The great irony here, AND I HOPE YOU ALL HEAR IT.
You have achieved the greatest level of personal dignity, honesty and empowerment. I mean seriously, how hard is it for me to put aside and say "Ok I have a fat stomach, ok I have a weak chin, ok I tower above most people." Those things are about a thousand times easier than putting aside being raised as a completely different gender. Listening to your inner soul throughout all those who said "No you are mistaken" "Oh you should dress this way" "This is who you are supposed to be!"
You fought through ALL THAT? And now at the gate of your true self you're going to be taken aback by a few hairs, or a whole shadow of hairs? You're going to obsess over your voice or how your forehead sits?
It makes no sense! You have already accomplished a sense of empowerment that eludes most women I know until they are way into their adulthood, 50s and 60s. But here you all are, knowing yourself, being yourself. In spite of every obstacle and obsession you have come into your own and you are going to stop now?
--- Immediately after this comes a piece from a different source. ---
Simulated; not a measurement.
{"formula": "LaYO3", "space_group": "P2_1/m", "property": "Seebeck coefficient against doping and temperature", "of": {"carriers": "electrons"}, "method": {"name": "Boltzmann equation at a constant relaxation time, on r²SCAN's bands with spin–orbit coupling", "program": "The DFT code and BoltzTraP2 26.3.1", "known_error": "In our only tests with gaps over 1 eV in r²SCAN, on three oxides and TiCoSb, whose gaps reach 2.2 eV, it fell short of all 14 measured coefficients, typically by a third."}, "notes": ["BoltzTraP2 interpolated the bands from 316 k-points that symmetry leaves distinct, and misses further points near the edges by about 1 meV.", "Each mass is that of one parabolic band with as many electrons and the same conductivity or Seebeck coefficient.", "The values without an axis are for grains of all orientations side by side. In so low a symmetry the axes are the conductivity's principal ones, which are found anew at each doping and temperature.", "While one sign of carrier conducts, the coefficient depends on how the relaxation time changes with energy, and not on its length. The second set of values has scattering in proportion to the density of states, which in doped crystals missed measurements by more, nearly always falling short, and sometimes had the wrong sign.", "The highest power factor is sought among the dopings of 10¹⁷ to 10²¹ per cm³ that give the coefficient the carriers' own sign, and leave the Fermi level within 0.5 eV of the gap.", "Doping only moves the Fermi level in the static crystal's bands, which is crude at 10²¹ per cm³. Phonon drag and polarons are left out, and whether the crystal can be so doped or so heated isn't calculated.", "The remaining notes are on the crystal's structure and ground state.", "The gap in r²SCAN is typically 20 to 30% too narrow, by our tests."], "caution": "The crystal's structure or ground state is in some doubt; see the notes after the results.", "values": {"net_doping_per_cm3": [1e+18, 1e+19, 1e+20, 1e+21], "seebeck_coefficient_microvolt_per_K": {"300 K": [-439, -246, -88, -20], "600 K": [-530, -334, -152, -40], "900 K": [-584, -387, -198, -58]}, "seebeck_coefficient_with_scattering_by_density_of_states_microvolt_per_K": {"300 K": [-388, -199, -57, -9], "600 K": [-478, -282, -108, -16], "900 K": [-529, -332, -146, -25]}, "seebeck_coefficient_by_axis_microvolt_per_K": {"best conducting": {"300 K": [-441, -248, -90, -27], "600 K": [-534, -338, -158, -50], "900 K": [-592, -395, -207, -71]}, "second": {"300 K": [-439, -246, -88, -24], "600 K": [-531, -335, -154, -45], "900 K": [-587, -389, -201, -63]}, "third": {"300 K": [-437, -244, -85, 3], "600 K": [-524, -328, -144, -3], "900 K": [-570, -372, -181, -13]}}, "conductivity_over_relaxation_time_1e18_per_ohm_m_s": {"300 K": [0.042, 0.42, 4.0, 28], "600 K": [0.04, 0.4, 3.8, 28], "900 K": [0.038, 0.37, 3.6, 27]}, "conductivity_over_relaxation_time_by_axis_1e18_per_ohm_m_s": {"best conducting": {"300 K": [0.045, 0.45, 4.3, 37], "600 K": [0.043, 0.43, 4.2, 37], "900 K": [0.042, 0.42, 4.1, 36]}, "second": {"300 K": [0.043, 0.42, 4.1, 31], "600 K": [0.041, 0.41, 3.9, 31], "900 K": [0.039, 0.39, 3.8, 30]}, "third": {"300 K": [0.038, 0.38, 3.5, 16], "600 K": [0.035, 0.35, 3.3, 15], "900 K": [0.032, 0.32, 3.0, 14]}}, "fermi_level_above_the_conduction_band_bottom_eV": {"300 K": [-0.07, 0.0, 0.11, 0.46], "600 K": [-0.19, -0.07, 0.09, 0.45], "900 K": [-0.33, -0.15, 0.05, 0.44]}, "conductivity_mass_in_electron_masses": {"300 K": [0.67, 0.68, 0.71, 1.0], "600 K": [0.71, 0.71, 0.74, 1.0], "900 K": [0.75, 0.75, 0.78, 1.1]}, "seebeck_mass_in_electron_masses": {"300 K": [0.66, 0.66, 0.67, 0.67], "600 K": [0.67, 0.67, 0.67, 0.66], "900 K": [0.67, 0.67, 0.68, 0.65]}, "highest_power_factor_over_relaxation_time_1e10_W_per_m_K2_s": {"300 K": 3.3, "600 K": 8.9, "900 K": 15}, "doping_at_that_power_factor_per_cm3": {"300 K": 5e+19, "600 K": 1e+20, "900 K": 2e+20}, "seebeck_coefficient_at_that_power_factor_microvolt_per_K": {"300 K": -130, "600 K": -140, "900 K": -148}, "gap_of_these_bands_eV": 3.23}, "structure": {"cell": {"a": 5.818, "b": 3.965, "c": 8.258, "beta": 100.87}, "sites": [["La", "2e", 0.2248, 0.25, 0.3928], ["Y", "2e", 0.3946, 0.25, 0.833], ["O", "2e", 0.0651, 0.25, 0.6587], ["O", "2e", 0.4341, 0.25, 0.1156], ["O", "2e", 0.5532, 0.25, 0.6183]], "relaxed_in": "r²SCAN", "starting_structure": "a calculated one from the Alexandria database"}, "ground_state": {"method": "r²SCAN", "program": "dft", "energy_above_hull_meV_per_atom": 97, "magnetic_order": "none"}, "notes_on_the_results": {"notes": ["The bands have a gap of 3.23 eV, against a gap of 3.24 eV without spin–orbit coupling. r²SCAN puts empty f bands too low and filled ones too high, so these results would be unreliable if the narrow f bands of La lay near a band edge, which this calculation doesn't tell.", "Within 0.3 eV of their bottom, the conduction bands have minima at Γ (one valley).", "The remaining notes are on the crystal's structure and ground state.", "Another structure of this formula, one from the Materials Project in space group Pnma, lies 81 meV per atom below the crystal."]}, "run_times": {"this_property": ["r²SCAN+SOC single point with band energies, 3 runs (10 atoms, 48 k-points): from 8 s (bands at 5 k-points) to 38 s (bands at 277 k-points) on 16 vCPUs (AMD EPYC), summing to 57 s.", "BoltzTraP2, band interpolation and Boltzmann transport (10 atoms, 11 bands, 316 irreducible k-points): 6 s on 4 vCPUs (Intel Xeon).", "BoltzTraP2, band interpolation and search for valleys (10 atoms, 11 bands, 316 irreducible k-points): 3 s on 4 vCPUs (Intel Xeon).", "Together these used 16 vCPU-minutes."]}}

Sometimes you all remind me of Artax in the Swamps of Sadness in The Neverending Story. You have ran across plains with the wind at your back, you have climbed mountains with crooked knees and fallen in the face of brutal winter and got back up again. You have saved others, been inspirations and beautiful beyond measure. And yet. because some redneck looks at you sideways and makes a nasty comment you believe that the redneck has clocked you and seen you and outed you. Don't you understand that he would do that to anyone?
Do you even realize the level of beauty and wisdom that it takes to say "This is who I am." And to be yourself in spite of every obstacle?
I sometimes feel like Atreyu watching you all. And I'm sure those that love you feel the same way.